2007-Jul-14 06:43 UTC

head link

Re: [Xen-users] Re: XEN 3.1: critical bug: vif init failure after creating 15-17 VMs (XENBUS: Timeout connecting to device: device/vif)

What dom0 kernel image are you running? It looks like vmalloc_sync_all(),
called from alloc_vm_area() has not caused the pte that will map the rx ring
to be made present in the currently-running page tables. The code looks okay
on inspection though.

 -- Keir

On 14/7/07 03:32, "Eric Tessler" <maiden1134@yahoo.com> wrote:
> Also, by suggestion of Keir, I tried the XEN 3.0.4 kernel in my 16th VM
> (2.6.16.33), it failed the same way. The only difference is that instead of
> extending the grant table from 4 to 5 frames, it was extended from 4 to 16
> frames:
>   
>    (XEN) grant_table.c:557:d18 Expanding dom (18) grant table from (4) to
(16)
> frames.
>    (XEN) mm.c:2605:d0 Could not find L1 PTE for address d1400000
>   
> I believe the following stack trace represents the trace of the failure
> (starting from within XenBus, traced by hand):
>   
> connect_rings    
> linux-2.6-xen-sparse/drivers/xen/netback/xenbus.c
> netif_map        
> linux-2.6-xen-sparse/drivers/xen/netback/interface.c
> map_frontend_pages
> linux-2.6-xen-sparse/drivers/xen/netback/interface.c
> __gnttab_map_grant_ref (hypercall)             xen/common/grant_table.c
> create_grant_host_mapping           xen/arch/x86/mm.c
> create_grant_va_mapping             xen/arch/x86/mm.c
>    guest_map_l1e                    xen/arch/x86/mm.c
>      (this is the function that is ultimately failing)
>   
>  
>   
> Any clue as to what is causing this failure or how to fix it? Is there any
> other debug info I can provide here that would be of any help in resolving
> this issue? I have some free time tomorrow to debug this issue, but need
some
> direction; this is in an area of XEN I don''t understand very well.

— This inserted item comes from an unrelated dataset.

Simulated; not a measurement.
{"formula": "Sc3BiSb2", "space_group": "Immm", "property": "relaxed structure and formation energy", "method": {"name": "r²SCAN+rVV10", "program": "dft"}, "notes": ["A learned potential took the relaxation's first steps, and DFT finished it. No distortion of lower symmetry was looked for, except any that an order of spins or orbitals brings, so the crystal may be unstable against one.", "The values with spin–orbit coupling rest on a further run, with no atom moved. All the others leave it out.", "The hull is built from a list of measured and predicted phases of these elements, in the same method. Most of those were relaxed by a learned potential and then loosely by DFT, which in a few left the potential's cell as it was.", "In our tests the cohesive energies of 22 transition metals missed by 0.4 eV per atom on average, and a compound carries its elements' errors in proportion.", "Without spin–orbit coupling, which lowers free atoms of Tl, Pb, Bi and Po, the cohesive energy is too high.", "The states at the Fermi level are averaged over about 0.1 eV.", "A label such as Sc1 counts that element's sites, in the structure's order.", "The formation energy is relative to hcp Sc (ferromagnetic in r²SCAN+rVV10, unlike the real metal; the moments lower that metal by about 40 meV per Sc atom), rhombohedral Bi and rhombohedral Sb."], "values": {"formation_energy_eV_per_atom": -1.039, "energy_above_hull_meV_per_atom": 6, "cohesive_energy_eV_per_atom": 4.5, "band_gap_eV": 0.0, "states_at_fermi_level_per_eV_per_atom": 0.15, "unenhanced_sommerfeld_coefficient_mJ_per_K2_per_mol_of_atoms": 0.35, "density_g_per_cm3": 6.33, "volume_Å3_per_atom": 25.68, "magnetic_order": "none", "formation_energy_with_spin_orbit_eV_per_atom": -1.034, "band_gap_with_spin_orbit_eV": 0.0, "states_at_fermi_level_with_spin_orbit_per_eV_per_atom": 0.16, "dimensions_of_bonding": 3, "is_polar": false, "nearest_neighbours_Å": {"Sc–Sb": 2.93, "Sc–Bi": 2.95}, "neighbours": {"Sc1": "4 Sb at 2.94 Å and 2 Bi at 2.95 Å", "Sc2": "4 Sb (2 at 2.93 and 2 at 2.95 Å) and 2 Bi at 2.99 Å", "Bi": "6 Sc (2 at 2.95 and 4 at 2.99 Å) [octahedron]", "Sb": "6 Sc (2 at 2.93, 2 at 2.94 and 2 at 2.95 Å) [octahedron]"}, "lowest_mixture_of_other_formulas": [{"formula": "Sc2BiSb", "space_group": "P6_3/mmc", "share_of_atoms": 0.667, "formation_energy_eV_per_atom": -1.001, "structure_is_by_analogy": true}, {"formula": "ScSb", "space_group": "Fm-3m", "share_of_atoms": 0.333, "formation_energy_eV_per_atom": -1.13, "structure_is_from": "the Materials Project"}], "energy_above_that_mixture_meV_per_atom": 6}, "structure": {"cell": {"a": 4.17, "b": 5.902, "c": 12.525}, "sites": [["Sc", "2a", 0, 0, 0], ["Sc", "4i", 0, 0, 0.3293], ["Bi", "2d", 0.5, 0, 0.5], ["Sb", "4j", 0.5, 0, 0.1654]], "relaxed_in": "r²SCAN+rVV10", "before_relaxation": {"source": "a calculated one from the Alexandria database", "space_group": "Immm", "cell": {"a": 4.188, "b": 5.932, "c": 12.619}, "sites": [["Sc", "2a", 0, 0, 0], ["Sc", "4i", 0, 0, 0.3283], ["Bi", "2d", 0.5, 0, 0.5], ["Sb", "4j", 0.5, 0, 0.1651]]}}, "notes_on_the_results": {"notes": ["Another structure of this formula, one from Alexandria in space group C2/c, is level with the crystal, and has nearly the same volume.", "No lower state came from starting with parallel spins.", "Its electrons could fill whole bands, but these overlap the next by at least 1.24 eV."], "on_the_method": {"known_error": "On compounds with a large volume per atom in our tests, it missed measured formation enthalpies by 0.06 eV per atom and volumes by 1.7% on average. Its competing phases and elements may have used any of our builds. Put on one zero, their energies agreed within 0.13 meV per atom in nine of ten, but about one magnetic run in fifty ended in another state."}}, "run_times": {"relaxation_and_ground_state": ["The learned potential PET-MAD, first guess at the structure, which DFT may not use (6 atoms): 13 s on 4 vCPUs (Intel Xeon).", "r²SCAN+rVV10 single point, 5 runs (6 atoms): from 5 s (192 k-points, light settings) to 10 s (560 k-points) on 4 vCPUs (AMD EPYC), summing to 40 s.", "r²SCAN+rVV10 relaxation (6 atoms, 243 k-points, 4 steps): 8 s on 16 vCPUs (AMD EPYC).", "r²SCAN+rVV10 single point with band energies (6 atoms, 320 k-points, bands at 249 k-points): 6 s on 16 vCPUs (AMD EPYC).", "r²SCAN+rVV10 single point with density of states (6 atoms, 135 k-points, 1,080-point k-mesh for the density of states): 10 s on 16 vCPUs (AMD EPYC).", "r²SCAN+rVV10+SOC single point with density of states (6 atoms, 135 k-points, 1,080-point k-mesh for the density of states): 21 s on 16 vCPUs (AMD EPYC).", "Together these used 16 vCPU-minutes."]}}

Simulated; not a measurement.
{"formula": "ZnAl0.5Ga1.5O4", "space_group": "Fd-3m", "property": "random alloy", "of": {"alloy": "Zn(Al1-xGax)2O4", "x": 0.75}, "method": {"name": "r²SCAN on a special quasirandom cell of 112 atoms, at 0 K and without the entropy of mixing; the gap is HSE06's without spin–orbit coupling, self-consistent on one k-point, plus what a dense mesh adds in the end members, and with degenerate band edges averaged", "program": "The DFT code, and icet 4.0 for the arrangement"}, "notes": ["The distances are means over each shared site's 6 nearest atoms.", "Our list of phases has no other structure of this formula, so none was compared.", "Coordinates of k are in the reciprocal axes of the conventional cell."], "caution": "Some of these results are doubtful; see the notes after them.", "values": {"band_gap_eV": 4.73, "band_gap_with_spin_orbit_eV": 4.73, "gap_type": null, "bowing_at_this_x_eV": null, "end_members_gaps_in_this_structure_eV": {"ZnAl2O4": 5.99, "ZnGa2O4": 4.4}, "mixing_energy_meV_per_atom": 4.2, "interaction_parameter_eV_per_shared_site": 0.079, "formation_energy_eV_per_atom": -2.229, "density_g_per_cm3": 5.82, "volume_Å3_per_atom": 10.09, "volume_above_vegards_law_percent": 0.0, "mean_nearest_neighbour_distances_Å": {"Al–O": 1.92, "Ga–O": 1.99}}, "structure": {"origin_choice": 2, "cell": {"a": 8.267}, "sites": [["Zn", "8a", 0.125, 0.125, 0.125], [{"Al": 0.25, "Ga": 0.75}, "16d", 0.5, 0.5, 0.5], ["O", "32e", 0.2622, 0.2622, 0.2622]], "relaxed_in": "r²SCAN", "starting_structure": "one between the relaxed ZnAl2O4 and ZnGa2O4, both begun in the structure of ZnAl2O4, which is a measured one from the Crystallography Open Database"}, "ground_state": {"method": "r²SCAN", "program": "dft", "energy_above_hull_meV_per_atom": 4}, "notes_on_the_results": {"notes": ["The valence top has only 41% of its weight near k = (0.56, 0.56, 0), unlike an end member's, so the gap counts as neither direct nor indirect. It may be narrower in a larger cell.", "The bowing has no value, since a band edge is unlike the end members'. Taken as they stand, the gaps would give 0.60 eV.", "That figure is of the gap from near k = (0.56, 0.56, 0) to Γ, which is 6.14 eV in ZnAl2O4 and 4.40 in ZnGa2O4.", "The structure is the supercell's average, in ZnAl2O4's symmetry, and the atoms lie up to 0.08 Å from its sites. A learned potential took the relaxation's first steps, and DFT finished it.", "The formation energy is relative to hcp Zn, α-Ga, fcc Al and O₂ molecules."], "on_the_method": {"known_error": "In our tests on crystals other than halides to which it gave 4 to 6 eV, HSE06 missed 14 measured band gaps by 0.4 eV on average, nearly always too narrow, and 28 edges of absorption by as much, either way."}}, "run_times": {"this_property": ["r²SCAN single point, 6 runs (14 atoms): from 4 s (4×4×4 k-mesh, spin-polarised) to 17 s (4×4×4 k-mesh) on 4 vCPUs, summing to 50 s.", "r²SCAN relaxation, 2 runs (14 atoms, 4×4×4 k-mesh): 7 s (4 steps) and 11 s (5 steps) on 4 vCPUs.", "r²SCAN relaxation (112 atoms, 2×2×2 k-mesh, 4 steps): 48 s on 16 vCPUs (AMD EPYC).", "r²SCAN single point with band energies, 6 runs (14 atoms): from 4 s (4×4×4 k-mesh, bands at 32 k-points) to 10 s (4×4×4 k-mesh, bands at 2 k-points) on 4 vCPUs, summing to 37 s.", "r²SCAN single point with band energies (112 atoms, 1 k-point, bands at 13 k-points): 68 s on 16 vCPUs (AMD EPYC).", "The learned potential PET-MAD, first guess at the structure, which DFT may not use (14 atoms): 24 s on 4 vCPUs (AMD EPYC).", "The learned potential PET-MAD, relaxations of the shaken end members, with the choice of their supercell (112 atoms): 85 s on 4 vCPUs (AMD EPYC).", "HSE06 single point with band energies, 4 runs (14 atoms, bands at 2 k-points): from 12 s (4×4×4 k-mesh) to 21 s (2×2×2 k-mesh) on 16 vCPUs (AMD EPYC), summing to 68 s.", "icet and the learned potential PET-MAD, search for a special quasirandom structure, and its relaxation to start DFT from (112 atoms): 72 s on 4 vCPUs (AMD EPYC).", "r²SCAN+SOC single point with band energies, 2 runs (14 atoms, 2×2×2 k-mesh, bands at 2 k-points): 10 to 27 s each on 4 vCPUs (AMD EPYC).", "HSE06 single point with unfolded bands (112 atoms, 1 k-point, bands at 2 k-points): 15 min on 16 vCPUs (AMD EPYC).", "Together these used 5.1 vCPU-hours.", "Its runs, timed or not, include those on its pure end members."]}}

_______________________________________________
Xen-users mailing list
Xen-users@lists.xensource.com
http://lists.xensource.com/xen-users

Keir Fraser

2007-Jul-14 09:01 UTC

head link

Re: [Xen-users] Re: XEN 3.1: critical bug: vif init failure after creating 15-17 VMs (XENBUS: Timeout connecting to device: device/vif)

Now fixed in the staging tree. The patch (for your dom0 kernel) is also
attached to this email.

Thanks for your help in tracking this one down!

 -- Keir

On 14/7/07 07:43, "Keir Fraser" <keir@xensource.com> wrote:
> 
> What dom0 kernel image are you running? It looks like vmalloc_sync_all(),
> called from alloc_vm_area() has not caused the pte that will map the rx
ring
> to be made present in the currently-running page tables. The code looks
okay
> on inspection though.
> 
>  -- Keir
> 
> On 14/7/07 03:32, "Eric Tessler" <maiden1134@yahoo.com>
wrote:
> 
>> Also, by suggestion of Keir, I tried the XEN 3.0.4 kernel in my 16th VM
>> (2.6.16.33), it failed the same way. The only difference is that
instead of
>> extending the grant table from 4 to 5 frames, it was extended from 4 to
16
>> frames:
>>   
>>    (XEN) grant_table.c:557:d18 Expanding dom (18) grant table from (4)
to
>> (16) frames.
>>    (XEN) mm.c:2605:d0 Could not find L1 PTE for address d1400000
>>   
>> I believe the following stack trace represents the trace of the failure
>> (starting from within XenBus, traced by hand):
>>   
>> connect_rings   
>> linux-2.6-xen-sparse/drivers/xen/netback/xenbus.c
>> netif_map       
>> linux-2.6-xen-sparse/drivers/xen/netback/interface.c
>> map_frontend_pages
>> linux-2.6-xen-sparse/drivers/xen/netback/interface.c
>> __gnttab_map_grant_ref (hypercall)             xen/common/grant_table.c
>> create_grant_host_mapping           xen/arch/x86/mm.c
>> create_grant_va_mapping             xen/arch/x86/mm.c
>>    guest_map_l1e                    xen/arch/x86/mm.c
>>      (this is the function that is ultimately failing)
>>   
>>  
>>   
>> Any clue as to what is causing this failure or how to fix it? Is there
any
>> other debug info I can provide here that would be of any help in
resolving
>> this issue? I have some free time tomorrow to debug this issue, but
need some
>> direction; this is in an area of XEN I don''t understand very
well.
> 




_______________________________________________
Xen-users mailing list
Xen-users@lists.xensource.com
http://lists.xensource.com/xen-users

Eric Tessler

2007-Jul-15 06:15 UTC

head link

Re: [Xen-users] Re: XEN 3.1: critical bug: vif init failure after creating 15-17 VMs (XENBUS: Timeout connecting to device: device/vif)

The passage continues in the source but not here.